The bike is a compass that points inward.
The Nausea of Uncertainty
There are parts in your life when you can be "in between" identities. Not fully committed to this path or the other, and not entirely indifferent either. You experiment, with no script to follow, and intense anxiety makes its stunning debut.
Getting lost is admitting that it's alright to feel uncertain. Many people would shudder at the idea and skip the uneasiness altogether. They grab the first available identity off the rack and play a role that doesn't represent who they are. They wear the mask, sometimes for an entire lifetime, and even if their life "appears" to have meaning or merit to others (family, friends, etc.), it never does to the most important person: themselves.
You always pay the price when you take shortcuts like this. The nausea of uncertainty can never be banished, it can only be repressed or embraced.
Motorcycles, as it happens, are a great way to teach people how to inhabit that in-between without drowning in it. When you ride to explore, nothing catastrophic happens. And when it's too much, you consult a map, or a sign; heck, you improvise a new route. Eventually, you rejoin a road you recognize.
The important part is that you're the one calling the shots. And that sense of mechanical control over something offers the perfect backdrop to examine the uncertain paths of your life that keep calling to you.
I kind of make the motorcycle sound like a mystical calling, as if it were some crystal ball with all the answers. The kind of thing that'll whisper the name of your soulmate into your helmet if you ride fast enough. Sorry to disappoint, but I don't think anything can really offer this type of enlightenment.
What motorcycles really offer is a lab. A moving metaphor you can sit on.
Time Waits for No One
People can imagine themselves as moving through time. But what if we're the ones that are stationary, and time is the thing moving through us? The seasons come and go, our body ages, something is happening to us regardless of our preference or mindfulness.
We can stand there waiting for meaning to appear, by coincidence or luck. Or we can just swing a leg over the nearest bike. One thing is for sure: at least it'll take you somewhere.
It might not be the path you thought of, or one that is particularly useful to you right now, but it's still a part of you, a part of life that you have yet to explore. In that moving solitude, somewhere between "I have no idea what I’m doing" and "This feels right," you might start to notice the faint outline of a life that actually fits who you are.
Not the life you were handed. Not the one you were threatened or guilted into. The one you gradually piece together out of real curiosity, real joy, real risk.
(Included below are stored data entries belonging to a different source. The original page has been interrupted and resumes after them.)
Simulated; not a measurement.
{"formula": "Mg7In12Sn", "space_group": "R-3", "property": "Bader charges", "method": {"name": "r²SCAN, with Bader's analysis of the density", "program": "our DFT code", "known_error": "In our tests on over 100 crystals, our DFT code's and VASP's mean charges of an element differed by 0.01 e in the median, and by about 0.3 e at most, in perchlorates, where our DFT code's match a calculation with all the electrons."}, "notes": ["Sites are numbered by element in the order of the structure's list, and are given only where an element's atoms differ by 0.05 e or more.", "A Bader charge is not an oxidation state: in a salt it's usually smaller, and in an alloy it also counts how the atoms share the space.", "Our own script averages the atoms' charges, and gives any maximum of the density on a bond between two like atoms of a non-metal or metalloid to those atoms.", "Electrons between the atoms, as in an electride, count as an atom's unless the density has a maximum there.", "The values leave out spin–orbit coupling."], "structure": {"cell": {"a": 13.451, "c": 9.338}, "sites": [["Mg", "3a", 0, 0, 0], ["Mg", "18f", 0.0595, 0.2445, 0.4227], ["In", "18f", 0.0445, 0.2058, 0.7515], ["In", "18f", 0.0456, 0.2428, 0.0866], ["Sn", "3b", 0, 0, 0.5]], "relaxed_in": "r²SCAN", "starting_structure": "a calculated one from the Alexandria database"}, "values": {"mean_charges_e": {"Mg": 1.43, "In": -0.71, "Sn": -1.49}, "charges_of_unlike_sites_e": {"In1": -0.64, "In2": -0.78}, "mean_basin_volumes_Å3": {"Mg": 8.3, "In": 32.5, "Sn": 39.5}}, "ground_state": {"method": "r²SCAN", "program": "our DFT code", "energy_above_hull_meV_per_atom": 67, "magnetic_order": "none"}, "run_times": {"this_property": ["Our DFT code, r²SCAN single point with Bader charges (20 atoms, 6×6×6 k-mesh): 27 s on 16 vCPUs (Intel Xeon)."]}}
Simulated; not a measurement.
{"formula": "Ca3MoO6", "space_group": "P2_1/c", "property": "Bader charges", "method": {"name": "r²SCAN, with Bader's analysis of the density", "program": "our DFT code", "known_error": "In our tests on over 100 crystals, our DFT code's and VASP's mean charges of an element differed by 0.01 e in the median, and by about 0.3 e at most, in perchlorates, where our DFT code's match a calculation with all the electrons."}, "notes": ["A Bader charge is not an oxidation state: in a salt it's usually smaller, and in an alloy it also counts how the atoms share the space.", "Our own script averages the atoms' charges, and gives any maximum of the density on a bond between two like atoms of a non-metal or metalloid to those atoms.", "The remaining notes are on the crystal's structure and ground state.", "The gap in r²SCAN is typically 20 to 30% too narrow, by our tests."], "caution": "The crystal's structure or ground state is in some doubt; see the notes after the results.", "structure": {"cell": {"a": 5.513, "b": 5.811, "c": 9.677, "beta": 124.51}, "sites": [["Ca", "2a", 0, 0, 0], ["Ca", "4e", 0.2262, 0.0601, 0.7433], ["Mo", "2d", 0.5, 0, 0.5], ["O", "4e", 0.1657, 0.1753, 0.4492], ["O", "4e", 0.2607, 0.725, 0.4279], ["O", "4e", 0.3914, 0.054, 0.2753]], "relaxed_in": "r²SCAN", "starting_structure": "a calculated one from the Alexandria database"}, "values": {"mean_charges_e": {"Ca": 1.59, "Mo": 2.89, "O": -1.28}, "mean_basin_volumes_Å3": {"Ca": 11.6, "Mo": 8.3, "O": 14.1}}, "ground_state": {"method": "r²SCAN", "program": "our DFT code", "energy_above_hull_meV_per_atom": 8, "magnetic_order": "none"}, "notes_on_the_results": {"notes": ["The remaining notes are on the crystal's structure and ground state.", "The crystal lies 8 meV per atom above another structure of this formula, one from Alexandria in space group R-3."]}, "run_times": {"this_property": ["Our DFT code, r²SCAN single point with Bader charges (20 atoms, 150 k-points): 13 s on 16 vCPUs (AMD EPYC)."]}}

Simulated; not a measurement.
{"formula": "CsK2TeF", "space_group": "P4/mmm", "property": "electric field gradients and quadrupole couplings", "method": {"name": "r²SCAN+rVV10", "program": "dft", "known_error": "In our tests on 74 crystals, 83 quadrupole couplings of various elements lay typically 10% from the measured ones, and within 25% four times in five, though small ones can be far off."}, "notes": ["The gradients are for atoms at rest. Vzz is the tensor's principal value of largest size. A coupling is the size of eQVzz/h, for the isotope's tabulated quadrupole moment Q (Stone, IAEA, INDC(NDS)-0833, 2021).", "Spin–orbit coupling is left out, which can move the gradients at and beside Te. In our tests it moved some heavy elements' by next to nothing, and Bi's in Bi₂Se₃ by over half.", "The remaining notes are on the crystal's structure and ground state.", "The gap in r²SCAN+rVV10 is typically 20 to 30% too narrow, by our tests.", "With spin–orbit coupling a gap in r²SCAN+rVV10 is usually too narrow, so it needn't be nearer the real one than the gap without."], "structure": {"cell": {"a": 5.394, "c": 5.572}, "sites": [["Cs", "1a", 0, 0, 0], ["K", "2e", 0, 0.5, 0.5], ["Te", "1c", 0.5, 0.5, 0], ["F", "1b", 0, 0, 0.5]], "relaxed_in": "r²SCAN+rVV10", "starting_structure": "a calculated one from the Alexandria database"}, "values": {"sites": {"Cs": {"Vzz_1e21_V_per_m2": -5.0, "asymmetry": 0.0, "isotope": "133Cs", "quadrupole_coupling_size_MHz": 0.415, "highest_NQR_line_MHz": 0.089}, "K": {"Vzz_1e21_V_per_m2": -1.71, "asymmetry": 0.0, "Vzz_axis": "at right angles to c (towards a neighbouring F)", "isotope": "39K", "quadrupole_coupling_size_MHz": 2.49, "highest_NQR_line_MHz": 1.24}, "Te": {"Vzz_1e21_V_per_m2": 11.5, "asymmetry": 0.0}, "F": {"Vzz_1e21_V_per_m2": -2.52, "asymmetry": 0.0}}}, "ground_state": {"method": "r²SCAN+rVV10", "program": "dft", "energy_above_hull_meV_per_atom": 50, "magnetic_order": "none"}, "notes_on_the_results": {"notes": ["Among the atoms of K, Vzz lies along 2 different directions."]}, "run_times": {"this_property": ["r²SCAN+rVV10 single point with electric field gradients (5 atoms, 250 k-points): 11 s on 4 vCPUs (Intel Xeon)."]}}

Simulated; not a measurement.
{"formula": "K2SiS3", "space_group": "C2/m", "property": "orbital make-up of the electronic states", "method": {"name": "r²SCAN+rVV10, with Löwdin's projections of the states", "program": "our DFT code", "known_error": "In our tests on 61 crystals, our DFT code and VASP agreed within 0.05 eV on a centre and 1 point on a share nine times in ten, but another choice of orbitals often changes a share by 10 to 60% of itself, and typically moves a centre by 0.1 eV, or by 0.3 for an early metal's d and 0.7 for a metal's p."}, "notes": ["Our DFT code projects the states on free atoms' orbitals, made orthogonal by Löwdin's method, and our own script averages over energy, so counts and shares are approximate.", "A shell's centre is the mean energy of the middle 80% of its filled states, over all its element's atoms, and its marks are the means around their 10% and 90% points. Its count includes its share of the bonds, so a formally empty shell has one too.", "Energies are from the valence-band top, and states are counted down to −17 eV. A shell may have gaps between its marks, so its centre is a mean and needn't be a level. Weight in a distant band can pull a mark far out, and the centre too.", "The shares of the highest filled and the lowest empty state are means over any states that are degenerate with them. Those within 0.3 eV can differ, since a flatter band nearby can outweigh that state.", "The remaining notes are on the crystal's structure and ground state.", "The gap in r²SCAN+rVV10 is typically 20 to 30% too narrow, by our tests."], "caution": "Some of these results are doubtful; see the notes after them.", "values": {"filled_shells": {"K 3p": {"electrons_per_atom": 6.0, "centre_eV": -12.76, "lower_mark_eV": -13.0, "upper_mark_eV": -12.4}, "Si 3p": {"electrons_per_atom": 2.2, "centre_eV": null, "lower_mark_eV": null, "upper_mark_eV": -2.4}, "S 3p": {"electrons_per_atom": 4.9, "centre_eV": -1.71, "lower_mark_eV": -4.8, "upper_mark_eV": -0.3}}, "shares_within_0.3_eV_of_the_valence_band_top_percent": {"S 3p": 98, "the rest": 2}, "shares_within_0.3_eV_of_the_conduction_band_bottom_percent": {"S 3p": 25, "Si 3p": 17, "the rest": 57}, "shares_of_the_highest_filled_state_percent": {"S 3p": 99, "the rest": 1}, "shares_of_the_lowest_empty_state_percent": {"S 3p": 22, "Si 3p": 18, "the rest": 60}}, "structure": {"cell": {"a": 12.833, "b": 6.613, "c": 9.18, "beta": 125.23}, "sites": [["K", "4i", 0.0824, 0, 0.3657], ["K", "4i", 0.3101, 0, 0.1884], ["Si", "4i", 0.3807, 0, 0.8168], ["S", "4g", 0, 0.2551, 0], ["S", "4i", 0.2039, 0, 0.7763], ["S", "4i", 0.3845, 0, 0.5942]], "relaxed_in": "r²SCAN+rVV10", "starting_structure": "a calculated one, made by putting other elements into a structure from the Materials Project or the Crystallography Open Database and relaxing it with the learned potential PET-OMat"}, "ground_state": {"method": "r²SCAN+rVV10", "program": "our DFT code", "energy_above_hull_meV_per_atom": 0, "magnetic_order": "none"}, "notes_on_the_results": {"notes": ["Part of Si 3p lies far down, among the s bands, which pull its lower mark down to −12.6 eV, and can pull its centre too, which comes out at −6.34 eV, so neither is given as a value.", "The highest energy at which K 3p holds most of the states is −12.59 eV, and the next band begins 0.15 eV above that.", "The rest of the states lies in shells that aren't named, such as most elements' outer s, or in no orbital, as between the atoms. At the conduction-band bottom it is so large that the named shells are a poor description. Most metals' empty p shells aren't projected on, so their neighbours' counts and shares take in part of that weight."]}, "run_times": {"this_property": ["Our DFT code, r²SCAN+rVV10 single point with density of states (12 atoms, 5×5×5 k-mesh, 10×10×10 k-mesh for the density of states): 46 s on 16 vCPUs (Intel Xeon)."]}}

Sometimes you have to get lost on a motorcycle to realize that being lost was never the problem. The problem was standing still.
—
A Note From the Author
This piece comes from a place of inner conflict for me. I've wrestled a lot with the expectation to do something useful and often rebelled because the pressure felt insurmountable. I studied philosophy, became a musician, a motorcyclist and a chess player. Basically, I pursued every "useless" hobby in the book out of spite, but that was also just as costly as "fitting in." I treated the hobbies themselves as an antidote, but failed to realize that the constant antagonistic pursuit of them was blinding me from their actual benefits. I was using the hobbies as a competitive drive and became obsessed with "becoming skillful," which, as it happens, is just the same pragmatic mindset one might have for "useful pursuits." I am still learning to detach the goal-oriented approach from these hobbies, and the more I do, the more I realize that the dead-space of uselessness is actually more useful than any accolade I could receive. Because it provides joy, it provides a stillness that quiets hardship, a peace that keeps giving. I hope motorcycling does this for you as well, dear reader.